WC Harlan: A Nightcap on the Edge of Remington

I ended a dazzling night at a downtown charity gala with a quiet, moody nightcap at W.C. Harlan, the speakeasy tucked into a nondescript corner of Baltimore’s Remington neighborhood. If you know, you know. If you don’t—you’ll probably knock like I did (oops).

I sipped a Fragola ‘75, a frothy little number that somehow nailed the flavor of tart rhubarb pie in cocktail form—made with amaro zucca rabarbaro, St. George’s Terroir gin, strawberry, aperol, lemon, cardamom, and topped with sparkling wine. A whole mood in a glass.

For a few surreal minutes, I thought Edgar Allan Poe might be my bartender. The vibe? Melting candelabras, fogged-up mercury glass, blackout curtains, dead flowers in delicate disarray, and murmured voices floating through the dark like secrets. Romantic, grungy, and just whimsical enough.
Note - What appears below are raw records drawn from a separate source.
They can include metastable forms and reference structures, such as a clean host or a free molecule. Learned potentials proposed many of the starting structures, and made any amorphous part.

A periodic cell (Ga12HIn12O83Zn48, charge +1), relaxed in HSE06:
156
Lattice="12.4251 0 0 0 12.4251 0 0 0 12.4251" pbc="T T T"
Zn 3.975 4.386 0.239
Zn 5.75 1.561 0.339
O 4.058 0.555 0.436
Zn 5.726 9.39 0.426
Zn 10.7 3.358 0.461
O 2.215 3.452 0.539
O 9.626 10.041 0.554
O 2.222 10.808 0.576
O 5.596 3.51 0.846
Zn 7.528 3.979 0.833
Ga 1.055 12.283 0.824
O 11.264 5.164 1.017
O 4.153 8.451 1.05
In 0.983 5.32 1.223
O 3.044 5.926 1.182
O 11.661 11.932 1.183
O 8.967 0.389 1.395
Zn 7.586 6.826 1.385
O 12.347 8.788 1.354
O 9.548 7.352 1.561
Ga 10.585 8.839 1.736
Zn 8.212 11.04 1.704
O 6.649 10.072 1.957
O 10.793 2.473 2.114
Zn 3.287 9.994 2.115
Ga 10.606 0.682 2.216
O 1.438 0.919 2.212
Ga 2.158 2.611 2.162
O 6.185 1.285 2.341
Zn 4.395 0.531 2.423
O 8.123 4.59 2.586
In 4.075 7.021 2.627
Zn 10.869 6.024 2.683
Zn 5.516 3.137 2.829
O 6.25 6.891 2.796
O 3.711 2.349 3.046
O 1.103 3.84 3.046
O 0.426 6.507 3.017
Zn 7.767 0.705 3.185
Zn 9.442 3.426 3.299
O 2.772 8.613 3.336
Zn 6.562 8.773 3.333
O 3.695 11.472 3.355
In 0.686 8.571 3.452
O 8.837 11.444 3.51
O 10.778 9.048 3.609
O 0.629 10.656 3.697
Zn 1.832 12.139 3.888
O 11.116 0.589 3.981
Zn 7.185 5.475 4.048
Zn 0.009 2.44 4.069
O 9.909 6.191 4.298
O 8.262 2.083 4.407
Zn 1.563 5.328 4.402
O 3.389 6.268 4.422
O 5.776 4.122 4.478
In 11.268 11.052 4.643
O 10.851 3.378 4.682
O 8.073 8.741 4.741
Ga 9.776 7.93 4.782
O 5.316 8.985 4.818
O 1.504 1.327 4.947
Zn 4.817 10.982 4.912
Zn 3.21 2.342 4.974
Ga 8.208 10.629 4.985
Zn 9.963 1.667 5.254
Zn 6.614 2.488 5.436
In 3.335 8.35 5.415
O 6.657 11.483 5.457
Zn 10.933 5.081 5.586
O 4.89 1.625 5.669
O 1.228 8.555 5.723
O 2.659 4.077 5.806
In 4.517 5.111 5.901
O 0.33 5.736 5.986
O 7.124 6.053 5.957
O 3.259 10.49 6.107
O 9.699 10.77 6.066
In 6.502 7.99 6.33
O 10.534 8.057 6.435
O 0.007 11.607 6.398
O 4.572 7.119 6.681
Zn 1.359 10.262 6.708
Zn 0.008 7.504 6.78
In 0.969 0.982 7.013
O 10.268 1.265 7.042
O 0.303 2.864 7.171
O 7.357 2.976 7.214
O 9.916 4.803 7.243
Zn 7.99 4.864 7.225
Zn 6.931 11.39 7.331
Zn 4.4 2.05 7.417
In 1.38 4.599 7.447
Zn 9.363 9.192 7.506
Zn 10.856 11.932 7.547
O 7.371 9.389 7.604
O 2.895 0.677 7.772
O 4.572 4.131 7.832
Zn 3.772 11.271 7.818
Zn 11 3.252 7.879
Zn 8.657 1.786 7.985
O 8.009 0.04 8.632
In 10.338 6.41 8.616
Zn 4.088 7.258 8.552
O 3.976 9.251 8.574
O 5.519 11.462 8.643
O 2.542 6.019 8.71
Zn 6.167 3.47 8.768
O 12.207 4.915 8.837
O 12.285 7.689 8.768
O 1.132 10.375 8.766
O 10.268 10.469 8.783
O 12.301 0.468 8.977
O 5.157 1.874 9.253
Zn 11.872 9.453 9.337
O 9.808 2.604 9.358
O 7.382 4.766 9.463
O 5.839 7.529 9.454
Zn 3.281 1.302 9.642
Zn 3.578 4.559 9.59
In 5.892 9.59 9.556
Ga 8.981 11.397 9.738
Zn 6.282 0.421 9.789
Zn 2.601 9.564 9.773
Zn 1.198 6.83 9.925
O 2.512 3.005 9.986
Ga 0.915 11.834 10.066
Zn 11.201 1.539 10.167
H 9.889 7.817 10.29
O 2.835 11.824 10.251
Zn 8.886 3.954 10.427
O 7.848 10.181 10.498
Ga 12.015 4.683 10.633
O 10.284 5.344 10.644
In 6.523 6.188 10.793
O 9.955 12.374 11.022
O 4.459 5.604 11.15
O 2.114 8.261 11.094
O 12.246 10.47 11.116
O 10.013 8.09 11.221
O 11.917 2.976 11.347
O 4.916 10.286 11.367
O 6.875 0.706 11.526
Zn 1.423 2.504 11.465
O 0.841 5.692 11.508
O 0.864 0.601 11.59
Ga 8.521 9.022 11.732
Ga 3.683 11.52 11.877
Zn 8.607 1.156 12.075
Zn 3.433 7.184 12.068
Ga 10.883 11.216 12.126
O 8.884 3.043 12.185
O 7.066 8.089 12.232
O 7.866 5.638 12.269
Zn 9.919 6.249 12.309
Zn 0.992 9.257 12.31

A periodic cell (Ga12HIn12O83Zn48, charge +1), relaxed in r2SCAN:
156
Lattice="12.4251 0 0 0 12.4251 0 0 0 12.4251" pbc="T T T"
Zn 3.825 4.237 0.058
Zn 5.777 1.552 0.294
Zn 5.746 9.385 0.311
O 4.067 0.577 0.354
Zn 10.632 3.25 0.471
O 9.604 9.923 0.464
O 2.237 10.769 0.571
O 2.001 3.473 0.728
Zn 7.459 3.98 0.74
O 5.522 3.482 0.77
O 9.265 0.027 0.893
Ga 1.037 12.224 0.915
O 11.22 5.076 0.957
O 4.196 8.434 1.021
O 3.02 5.902 1.105
In 0.942 5.365 1.158
Zn 7.597 6.822 1.335
O 12.377 8.631 1.274
O 11.695 11.832 1.322
Zn 8.083 11.112 1.535
O 9.556 7.274 1.584
Ga 10.597 8.784 1.589
O 6.559 10.139 1.888
O 10.342 2.307 2.053
Zn 3.344 9.959 2.08
Ga 10.441 0.521 2.317
Zn 4.271 0.59 2.329
O 1.619 0.808 2.275
O 6.148 1.268 2.326
Ga 2.031 2.599 2.349
O 7.992 4.548 2.537
Zn 10.785 5.875 2.63
In 4.07 6.953 2.574
Zn 5.514 3.164 2.775
O 6.254 6.906 2.759
O 0.381 6.425 2.999
O 3.704 2.397 3.072
Zn 6.482 8.811 3.232
Zn 9.249 3.337 3.299
O 0.984 3.727 3.325
In 0.68 8.504 3.344
O 2.774 8.573 3.303
O 3.777 11.445 3.294
O 8.81 11.626 3.326
O 10.812 9.052 3.501
Zn 7.312 0.549 3.615
O 0.751 10.575 3.669
O 11.143 0.557 4.034
Zn 7.182 5.5 4.023
Zn 1.954 12.047 3.974
O 9.844 6.146 4.247
Zn 1.559 5.325 4.366
O 3.361 6.239 4.399
O 8.175 2.024 4.485
O 5.767 4.137 4.462
Ga 9.716 7.93 4.509
Zn 0.069 2.55 4.629
O 8.062 8.784 4.555
O 10.683 3.385 4.665
In 11.447 11.031 4.651
O 5.307 9.038 4.79
Ga 8.337 10.64 4.806
Zn 4.843 11.007 4.869
Zn 3.312 2.248 5.007
O 1.647 1.198 5.057
Zn 9.929 1.611 5.228
O 6.767 11.587 5.224
In 3.309 8.394 5.387
Zn 6.621 2.622 5.512
Zn 10.908 5.057 5.553
O 4.987 1.581 5.753
O 2.735 4.002 5.808
O 1.222 8.543 5.84
In 4.533 5.14 5.89
O 7.147 6.09 5.927
O 9.781 10.614 5.938
O 0.327 5.725 5.973
O 3.228 10.61 6.056
O 10.435 7.91 6.284
In 6.48 8.017 6.289
O 0.066 11.558 6.452
H 10.143 7.023 6.601
O 4.548 7.152 6.648
O 0.159 2.861 6.7
Zn 0.107 7.412 6.915
Zn 1.389 10.211 6.877
O 10.247 1.138 6.999
In 0.975 0.984 7.087
O 7.433 3.124 7.233
Zn 6.915 11.528 7.159
In 1.438 4.53 7.343
Zn 8.095 5.01 7.284
O 10.03 5.185 7.329
Zn 4.423 2.11 7.468
Zn 9.272 9.167 7.508
O 7.315 9.527 7.457
Zn 10.868 11.864 7.508
Zn 11.05 3.487 7.846
Zn 3.748 11.402 7.768
O 2.909 0.843 7.919
Zn 8.694 1.824 7.898
O 4.563 4.178 7.869
O 7.999 0.075 8.536
Zn 4.051 7.322 8.526
O 3.941 9.326 8.481
O 5.522 11.552 8.513
O 2.505 6.079 8.679
O 10.269 10.43 8.7
Zn 6.21 3.566 8.782
O 12.116 7.598 8.826
O 0.127 4.322 8.901
O 1.062 10.31 8.878
O 12.394 0.546 8.982
In 9.969 6.892 9.085
O 9.843 2.71 9.218
O 5.249 1.947 9.269
O 5.845 7.584 9.332
O 7.431 4.913 9.399
In 5.907 9.66 9.428
Zn 11.792 9.414 9.518
Zn 3.567 4.641 9.589
Ga 8.989 11.413 9.635
Zn 6.323 0.44 9.737
Zn 3.389 1.378 9.817
Zn 2.681 9.643 9.817
Zn 1.194 6.886 9.935
Zn 11.174 1.596 10.069
Ga 0.864 11.838 10.145
O 2.812 11.847 10.243
Zn 8.88 3.985 10.344
O 7.868 10.174 10.395
O 10.348 5.321 10.504
O 2.911 3.083 10.568
Ga 12.054 4.616 10.606
O 9.999 0.027 10.81
In 6.508 6.295 10.779
O 10.031 7.922 11.048
O 4.462 5.681 11.129
O 2.102 8.294 11.071
O 12.121 10.555 11.187
O 4.86 10.248 11.266
O 11.877 2.931 11.385
O 6.867 0.594 11.515
O 0.817 5.714 11.458
Ga 8.621 8.929 11.538
Zn 1.387 2.461 11.599
O 0.867 0.584 11.683
Zn 8.607 1.181 11.922
Ga 3.668 11.506 11.865
Zn 3.431 7.201 12.041
O 8.812 3.055 12.062
O 7.095 8.097 12.144
O 7.897 5.638 12.214
Zn 9.952 6.256 12.224
Ga 10.684 11.406 12.247
Zn 0.937 9.322 12.253

A periodic cell (Ga12HIn12O83Zn48, charge +1), relaxed in HSE06:
156
Lattice="12.4251 0 0 0 12.4251 0 0 0 12.4251" pbc="T T T"
Zn 3.894 4.336 0.205
Zn 5.772 1.552 0.303
Zn 5.747 9.368 0.314
O 4.074 0.571 0.365
Zn 10.633 3.252 0.478
O 9.611 9.919 0.455
O 2.236 10.769 0.577
O 2.07 3.482 0.7
O 9.273 0.018 0.845
O 5.552 3.489 0.813
Zn 7.493 3.979 0.772
Ga 1.028 12.213 0.933
O 11.239 5.066 0.983
O 4.193 8.438 1.034
In 0.952 5.347 1.171
O 3.019 5.931 1.156
Zn 7.608 6.832 1.337
O 12.377 8.643 1.266
O 11.682 11.83 1.317
Zn 8.081 11.115 1.501
O 9.563 7.278 1.591
Ga 10.6 8.784 1.58
O 6.559 10.147 1.877
O 10.286 2.298 2.042
Zn 3.324 9.97 2.094
Ga 10.403 0.517 2.296
Zn 4.285 0.595 2.333
O 1.615 0.827 2.265
O 6.153 1.275 2.339
Ga 2.051 2.606 2.324
O 8.008 4.558 2.567
Zn 10.812 5.921 2.64
In 4.078 6.989 2.601
Zn 5.522 3.154 2.816
O 6.249 6.915 2.752
O 0.406 6.442 2.982
O 3.702 2.4 3.078
Zn 6.51 8.817 3.214
Zn 9.253 3.33 3.324
O 1.011 3.75 3.287
In 0.69 8.512 3.316
O 2.774 8.575 3.314
O 3.78 11.46 3.302
O 8.781 11.67 3.276
O 10.845 9.048 3.487
Zn 7.31 0.576 3.646
O 0.8 10.583 3.622
O 11.137 0.561 3.99
Zn 7.173 5.52 4.029
Zn 1.962 12.092 3.96
O 9.892 6.204 4.261
Zn 1.555 5.347 4.37
O 3.365 6.253 4.408
O 8.181 2.036 4.522
O 5.76 4.169 4.49
O 8.082 8.812 4.526
Zn 0.105 2.599 4.645
Ga 9.749 7.983 4.562
In 11.503 11.054 4.568
O 10.711 3.393 4.677
O 5.301 9.011 4.754
Ga 8.361 10.661 4.758
Zn 4.85 10.974 4.852
Zn 3.291 2.262 5.011
O 1.617 1.223 5.068
Zn 9.965 1.609 5.222
O 6.782 11.559 5.235
In 3.298 8.384 5.393
Zn 6.628 2.657 5.542
Zn 10.899 5.081 5.556
O 4.985 1.626 5.741
O 2.711 4.017 5.824
O 1.214 8.539 5.828
O 9.848 10.643 5.787
In 4.499 5.137 5.902
O 7.205 6.131 5.925
O 0.331 5.727 5.98
O 3.25 10.55 6.051
In 6.472 8.021 6.229
O 10.405 7.925 6.339
O 0.053 11.559 6.422
H 10.122 7.029 6.619
O 4.561 7.152 6.638
O 0.164 2.874 6.758
Zn 1.377 10.219 6.84
Zn 0.067 7.426 6.897
O 10.246 1.08 6.986
In 0.921 0.968 7.103
Zn 6.934 11.474 7.172
O 7.457 3.13 7.255
Zn 8.092 5.025 7.3
O 10.023 5.21 7.336
Zn 10.707 11.708 7.298
In 1.43 4.543 7.364
Zn 4.403 2.101 7.461
O 7.272 9.472 7.468
O 2.902 0.775 7.835
Zn 3.761 11.364 7.754
Zn 8.726 1.809 7.889
Zn 11.061 3.553 7.878
O 4.567 4.184 7.858
Zn 9.095 8.882 7.863
O 7.998 0.066 8.532
Zn 4.065 7.313 8.52
O 3.934 9.314 8.504
O 5.532 11.519 8.515
O 2.527 6.066 8.685
O 10.206 10.384 8.654
Zn 6.2 3.556 8.764
O 12.138 7.617 8.834
O 0.082 4.497 8.895
O 1.057 10.34 8.85
O 0.066 0.624 9.031
In 10.057 6.837 9.147
O 9.86 2.716 9.206
O 5.216 1.939 9.257
O 7.412 4.903 9.424
O 5.806 7.586 9.422
Zn 11.793 9.457 9.452
In 5.873 9.651 9.462
Zn 3.549 4.608 9.614
Ga 8.993 11.408 9.622
Zn 6.31 0.446 9.714
Zn 3.328 1.329 9.723
Zn 2.642 9.644 9.801
Zn 1.2 6.858 9.929
Zn 11.184 1.59 10.05
Ga 0.869 11.85 10.157
O 2.712 3.02 10.317
Zn 8.879 3.975 10.343
O 2.808 11.82 10.252
O 7.888 10.143 10.372
O 10.358 5.291 10.544
Ga 12.076 4.598 10.638
O 10.01 0.013 10.783
In 6.499 6.269 10.802
O 10.043 7.89 11.1
O 2.098 8.288 11.065
O 4.453 5.646 11.166
O 12.118 10.559 11.165
O 4.878 10.274 11.289
O 11.885 2.922 11.395
O 6.861 0.638 11.49
O 0.824 5.709 11.486
Ga 8.633 8.909 11.535
Zn 1.406 2.443 11.592
O 0.887 0.568 11.711
Zn 8.61 1.181 11.892
Ga 3.662 11.511 11.872
O 8.815 3.053 12.06
Zn 3.417 7.212 12.058
O 7.881 5.634 12.228
O 7.109 8.093 12.152
Zn 0.926 9.328 12.235
Ga 10.687 11.405 12.234
Zn 9.953 6.238 12.256

A periodic cell (Ga12HIn12O83Zn48, charge +1), relaxed in r2SCAN:
156
Lattice="12.4251 0 0 0 12.4251 0 0 0 12.4251" pbc="T T T"
Zn 5.741 1.606 0.333
Zn 3.957 4.427 0.274
O 4.052 0.603 0.433
Zn 5.758 9.417 0.435
Zn 10.691 3.313 0.515
O 2.21 3.483 0.506
O 2.229 10.837 0.584
O 9.529 10.047 0.653
Ga 0.994 12.288 0.782
O 5.583 3.549 0.856
Zn 7.52 3.972 0.874
O 11.124 5.175 1.032
Ga 10.56 8.482 1.048
O 11.603 11.921 1.046
O 4.167 8.471 1.059
O 3.001 5.957 1.193
In 0.913 5.348 1.276
O 12.329 8.686 1.308
O 8.906 0.401 1.409
Zn 7.624 6.935 1.39
Zn 8.218 10.956 1.75
O 9.459 7.387 1.98
O 6.572 10.105 2.028
O 10.833 2.413 2.15
Ga 2.151 2.61 2.117
Zn 3.246 9.992 2.136
Ga 10.586 0.598 2.172
O 1.369 0.941 2.18
O 6.167 1.316 2.335
Zn 4.398 0.525 2.414
O 8.162 4.542 2.612
In 4.074 7.036 2.64
Zn 5.503 3.155 2.834
Zn 10.727 6.032 2.763
O 6.264 6.869 2.804
O 3.696 2.357 3.027
O 1.08 3.833 3.015
Zn 7.756 0.69 3.13
O 0.335 6.44 3.077
Zn 9.459 3.388 3.335
O 2.69 8.593 3.33
Zn 6.587 8.746 3.342
O 3.681 11.481 3.348
In 0.572 8.55 3.436
O 8.86 11.431 3.518
O 0.635 10.673 3.553
Zn 1.807 12.14 3.849
O 11.122 0.526 3.945
Zn 12.39 2.36 3.921
Zn 7.234 5.474 4.048
O 11.019 8.89 4.21
O 8.253 2.035 4.406
Zn 1.534 5.312 4.412
O 3.36 6.261 4.426
O 5.802 4.125 4.473
O 9.846 6.071 4.476
In 11.287 10.973 4.623
O 10.859 3.294 4.715
O 8.08 8.703 4.824
O 5.293 8.978 4.791
O 1.498 1.336 4.904
Zn 4.819 10.987 4.883
Zn 3.2 2.339 4.952
Ga 9.758 7.811 4.982
Ga 8.194 10.614 4.969
Zn 9.946 1.54 5.199
Zn 6.619 2.464 5.408
In 3.299 8.367 5.408
O 6.644 11.476 5.452
Zn 11.007 4.969 5.61
O 4.885 1.637 5.652
O 2.642 4.08 5.782
O 1.217 8.604 5.805
In 4.532 5.125 5.882
O 7.091 6.036 5.978
O 0.303 5.779 6.086
O 3.264 10.524 6.086
O 9.662 10.808 6.077
In 6.467 8.001 6.337
O 0.016 11.633 6.356
O 4.542 7.131 6.683
Zn 1.383 10.322 6.737
Zn 12.41 7.589 6.787
O 10.257 7.763 6.867
In 0.99 1.018 6.971
O 10.237 1.291 7.021
O 0.295 2.905 7.191
O 7.346 2.968 7.214
Zn 7.987 4.835 7.18
O 9.919 4.79 7.31
Zn 6.93 11.423 7.325
Zn 4.424 2.064 7.407
Zn 9.303 9.384 7.438
In 1.458 4.59 7.484
Zn 10.902 11.993 7.535
O 7.339 9.403 7.617
O 2.907 0.716 7.761
Zn 10.944 3.096 7.792
O 4.552 4.156 7.829
Zn 3.78 11.308 7.792
Zn 8.599 1.739 8.004
In 10.67 6.272 8.551
Zn 4.088 7.286 8.561
O 3.983 9.279 8.555
O 5.508 11.515 8.624
O 2.551 6.078 8.745
O 1.153 10.389 8.746
O 10.323 10.517 8.674
O 8.034 12.421 8.653
Zn 6.159 3.518 8.778
O 12.184 7.738 8.843
O 12.368 4.993 8.924
O 12.321 0.505 8.952
O 5.17 1.91 9.249
O 9.799 2.595 9.329
O 5.856 7.531 9.412
Zn 11.877 9.549 9.415
O 7.385 4.821 9.454
In 5.886 9.618 9.547
Zn 3.291 1.348 9.638
Zn 3.613 4.609 9.613
Zn 6.292 0.431 9.788
Zn 2.62 9.595 9.775
Ga 9.057 11.364 9.781
O 2.489 3.067 9.912
Zn 1.2 6.839 9.969
Ga 0.963 11.887 10.052
Zn 11.197 1.54 10.19
O 2.882 11.863 10.225
Zn 8.843 3.907 10.375
O 10.236 5.375 10.438
O 7.799 10.15 10.409
Ga 11.993 4.696 10.689
In 6.508 6.242 10.834
H 10.095 10.107 10.851
O 9.963 0.108 10.996
O 2.125 8.273 11.079
O 12.414 10.538 11.126
O 4.448 5.637 11.172
Zn 1.443 2.545 11.427
O 11.892 3.001 11.372
O 4.906 10.293 11.38
O 6.867 0.774 11.514
O 0.921 0.673 11.559
O 0.753 5.76 11.581
Ga 8.62 9.035 11.619
O 10.085 7.897 11.705
Ga 3.688 11.552 11.884
Ga 10.794 11.129 11.994
Zn 8.611 1.174 12.078
Zn 3.424 7.221 12.096
O 8.888 3.087 12.173
Zn 9.793 6.048 12.244
O 7.109 8.128 12.196
O 7.836 5.637 12.319
Zn 1.043 9.29 12.338

A periodic cell (Ga12HIn12O83Zn48, charge +1), relaxed in HSE06:
156
Lattice="12.4251 0 0 0 12.4251 0 0 0 12.4251" pbc="T T T"
Zn 5.732 1.601 0.341
Zn 3.957 4.428 0.275
O 4.049 0.59 0.432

W.C. Harlan has been quietly serving Baltimore’s cocktail seekers for nearly a decade, purposefully placed “in the middle of nowhere” with that Field of Dreams energy: if it’s good enough, people will find it. I found it—and I’m already plotting my return, this time with my husband in tow.

Female-owned, unapologetically mysterious, and still completely magic. A perfect end to a very mom night out.

W.C. Harlan on Instagram
No reservations. No sign. Just knock (but maybe with more confidence than I did). But don’t actually knock, that is weird and you’ll look like a loser.